Bakowski is not writing for other poets, though, he is writing poems that he intends to present at readings whenever and wherever he can. The poems rise effortlessly from the page, and it is this that I want to focus on. That Bakowski is accomplished is evident in the first poem, "Moon Above the City".
The moon is:
"Pawnbroker
of
light,
pausing
In the mirror
of
a puddle ...
to admire yourself"
and concluding, when the dawn sun rises "to sweep/ the sky clean".
Ok. Here are the non-linear associations and neo-surreal techniques, I like a long thin poem. I read on, & on. The poet's voice is loud, clever and honed to audience appeal. I'm just not sure that I like the voice on the page. e.g. Paris 1999. The poet walks apparently from Pigalle to Rue de Rivoli. I don't believe him, he should have taken the Metro, but then again, maybe he did walk because at the end of the poem he tells us that
"the only response
we can afford
is
to sigh"
He was in Paris! Why wasn't he at the Pompidou where it costs nothing to be entertained all day by buskers? And what was he doing in Paris with no money anyway? Doing a George Orwell? Did he blow all his money going to see the Mona Lisa? Didn't he notice the Parisian chic? This is a poem that loses meaning on the page. In fact, it isn't really a poem at all, it's a list with a whinge tagged on, those neo-surreal techniques, all flash and dazzle. (Note to the publisher: a back cover quote?) See what I mean about those quotes? Paris was wasted on Bakowski, he missed so much because of his over-sensitive hip-pocket nerve.
But nothing like telling it like it is to win audience sympathy, and this alone should ensure that he sells a lot of books at readings.
Bakowski tells the reader about his life and his motivation, "Fly TAA The Friendly Way" and "Against The Odds". I can imagine that country audiences would be captivated by Bakowski, his appeal is enormous. As I progressed through the collection, I could envisage him at a reading, his voice taking us backwards and forwards in time through narrative, "A Young Wife's Letter to Her Soldier Husband in Dunkerque, 9 May 1940", "lyric", "The Children of Divorce and fable", "Sunday Evening Coming Down".
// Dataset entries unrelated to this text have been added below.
Q: What does r²SCAN give for Ni30OsSi9 [C2/m]?
A: The crystallographic density Dx is 8.66 g cm⁻³ and the cohesive energy is 5.09 eV atom⁻¹.

Task: estimate the r²SCAN result for Li4MgZr3N6 [R-3m].
Answer: crystallographic density Dx 4.63 g cm⁻³, E_hull (compound itself excluded from the hull) 6 meV/atom and cohesive energy 5.24 eV atom⁻¹

Task: estimate the r2SCAN+rVV10 result for MgSn2Sb2 [Cmc21].
Answer: crystallographic density Dx 5.89 g cm⁻³, E_hull (compound itself excluded from the hull) 140 meV/atom, cohesive energy 2.90 eV atom⁻¹ and D(EF) 0.21 per eV per atom

Task: estimate the r²SCAN result for KMn5Ge3 [Cmcm].
Answer: crystallographic density Dx 5.09 g cm⁻³, E_hull (compound itself excluded from the hull) 29 meV/atom, cohesive energy 3.35 eV atom⁻¹ and D(EF) 0.40 per eV per atom

Task: estimate the r²SCAN result for LiScTe2 [R-3m].
Answer: crystallographic density Dx 4.86 g cm⁻³, E_hull (compound itself excluded from the hull) 16 meV/atom and cohesive energy 3.92 eV atom⁻¹

Task: estimate the r²SCAN result for Ti3WC4 [Cmmm].
Answer: crystallographic density Dx 7.70 g cm⁻³, E_hull (compound itself excluded from the hull) 23 meV/atom, cohesive energy 7.34 eV atom⁻¹ and D(EF) 0.32 per eV per atom

Task: estimate the r²SCAN result for NaIrCdH6 [F-43m].
Answer: crystallographic density Dx 6.61 g cm⁻³ and cohesive energy 2.85 eV atom⁻¹

Q: What does r2SCAN+rVV10 give for Li2NbO3 [Immm]?
A: The crystallographic density Dx is 4.73 g cm⁻³, the E_hull (compound itself excluded from the hull) is 81 meV/atom, the cohesive energy is 5.67 eV atom⁻¹ and the D(EF) is 0.22 per eV per atom.

Q: What does r²SCAN give for langasite-type La3Ga5HfO14?
A: The crystallographic density Dx is 6.30 g cm⁻³, the E_hull (compound itself excluded from the hull) is 2 meV/atom and the cohesive energy is 6.02 eV atom⁻¹.

Q: What does r2SCAN+rVV10 give for Sr5Bi3O [I4/mcm]?
A: The crystallographic density Dx is 6.03 g cm⁻³, the E_hull (compound itself excluded from the hull) is 16 meV/atom and the cohesive energy is 3.81 eV atom⁻¹.

Task: estimate the r²SCAN result for stannite-type Cu2HgGeTe4.
Answer: crystallographic density Dx 6.59 g cm⁻³, E_hull (compound itself excluded from the hull) 1 meV/atom, cohesive energy 2.80 eV atom⁻¹ and D(EF) 0.03 per eV per atom
When it is measured, the density is 6.783 g/cm³ (stannite, 300 K, X-ray).

Q: What does r2SCAN+rVV10 give for scheelite-type SrMoO4 [I4_1/a]?
A: The crystallographic density Dx is 4.77 g cm⁻³, the E_hull (compound itself excluded from the hull) is -247 meV/atom and the cohesive energy is 6.03 eV atom⁻¹.
In experiments on SrMoO4 (I41/a), the density is 4.662 g/cm³ (298 K).

Q: What does r²SCAN give for TiPtAl [Pnma]?
A: The crystallographic density Dx is 9.35 g cm⁻³, the cohesive energy is 5.61 eV atom⁻¹ and the D(EF) is 0.744 per eV per atom.

Q: What does r²SCAN give for Li2Mg5N4 [I-42m]?
A: The crystallographic density Dx is 2.57 g cm⁻³, the E_hull (compound itself excluded from the hull) is 74 meV/atom and the cohesive energy is 3.58 eV atom⁻¹.

Q: What does r²SCAN give for Ni8Ir15Au4 [C2/m]?
A: The crystallographic density Dx is 18.48 g cm⁻³, the E_hull (compound itself excluded from the hull) is 73 meV/atom, the cohesive energy is 5.78 eV atom⁻¹ and the D(EF) is 0.93 per eV per atom.

Task: estimate the r²SCAN result for Pd2CuAg [Fm-3m].
Answer: crystallographic density Dx 10.80 g cm⁻³, E_hull (compound itself excluded from the hull) 80 meV/atom, cohesive energy 3.76 eV atom⁻¹ and D(EF) 0.34 per eV per atom

Q: What does r²SCAN give for TaO(PO4) [Cmcm]?
A: The crystallographic density Dx is 4.67 g cm⁻³, the E_hull (compound itself excluded from the hull) is -176 meV/atom and the cohesive energy is 6.43 eV atom⁻¹.

Q: What does r²SCAN give for Li15GdCO7 [Cm]?
A: The crystallographic density Dx is 2.86 g cm⁻³, the E_hull (compound itself excluded from the hull) is 194 meV/atom and the cohesive energy is 3.87 eV atom⁻¹.

Q: What does r²SCAN give for Sc4AsSe3 [I4/mmm]?
A: The crystallographic density Dx is 5.00 g cm⁻³, the E_hull (compound itself excluded from the hull) is 11 meV/atom, the cohesive energy is 5.11 eV atom⁻¹ and the D(EF) is 0.45 per eV per atom.

Q: What does r2SCAN+rVV10 give for GaOF [Pnma]?
A: The crystallographic density Dx is 5.17 g cm⁻³, the E_hull (compound itself excluded from the hull) is 27 meV/atom and the cohesive energy is 4.73 eV atom⁻¹.

Q: What does r²SCAN give for Sr2ZrTi2O8 [C2]?
A: The crystallographic density Dx is 4.97 g cm⁻³ and the cohesive energy is 6.63 eV atom⁻¹.

Q: What does r2SCAN+rVV10 give for W3Zn5Al10 [P321]?
A: The crystallographic density Dx is 7.09 g cm⁻³, the E_hull (compound itself excluded from the hull) is 102 meV/atom, the cohesive energy is 3.98 eV atom⁻¹ and the D(EF) is 0.38 per eV per atom.

Q: What does r²SCAN give for Zr6C5As2 [P-3m1]?
A: The crystallographic density Dx is 6.56 g cm⁻³, the E_hull (compound itself excluded from the hull) is 130 meV/atom, the cohesive energy is 6.89 eV atom⁻¹ and the D(EF) is 0.25 per eV per atom.

Q: What does r²SCAN give for GaVO4 [Cmcm]?
A: The crystallographic density Dx is 4.46 g cm⁻³, the E_hull (compound itself excluded from the hull) is -15 meV/atom and the cohesive energy is 5.48 eV atom⁻¹.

Overall, Bakowski's voice grates. "St Kilda Blues, Melbourne 1989", shows him
"Visiting
an old love
with
a new boyfriend
deciding that
... sometimes
walking
is all you know"
Another poem that would go over well at a reading, but one that just screams "WIMP" to me. He was in St Kilda, he should have paid a working girl and bought the experience that would have made a great poem.
Another example of this covert dishonesty is "Self-Portrait", which leaves me with the feeling that if I was a trapeze flier, I wouldn't want him as my catcher.
In "Observations", his hip-pocket nerve is playing up again. Poets don't need to hear how hard other poets lives are, from an audience perspective, poverty can be used as a romantic device, after all it only has one more letter than poetry. It bothers me that Bakowski is always within his own frame of reference. It's a no-risk kind of writing and makes no attempt to challenge the reader.
With reference to the poem, "The Ballad of Rick and Verna", I wonder whether the subject matter is worth three pages.
The title poem fails to tell the reader whether the poet's days
"end in
honesty
or
blindness"
and I don't really care.
In the "Bounced Cheque of Romance", this theme is re-iterated through the story of Warren and Anita.
And again in "Edna's World". The reader would hope that Edna had full private health cover to have that cough seen to. Bakowski is too mean to even give us a whole alphabet - we make do with half an alphabet plus Q.
In "Against the Odds", Bakowski tells us about his overflowing wastepaper bin (hasn't he heard of the paperless office?), and leaves me wishing that he'd chill to the twenty-first century.
This poet is out of time.
Neverthless. I would like to see him read, or at least hear the poems in his actual voice and not my imagined one. That he is popular with audiences is unquestionable, and a workshop could easily be run using this collection as a guide.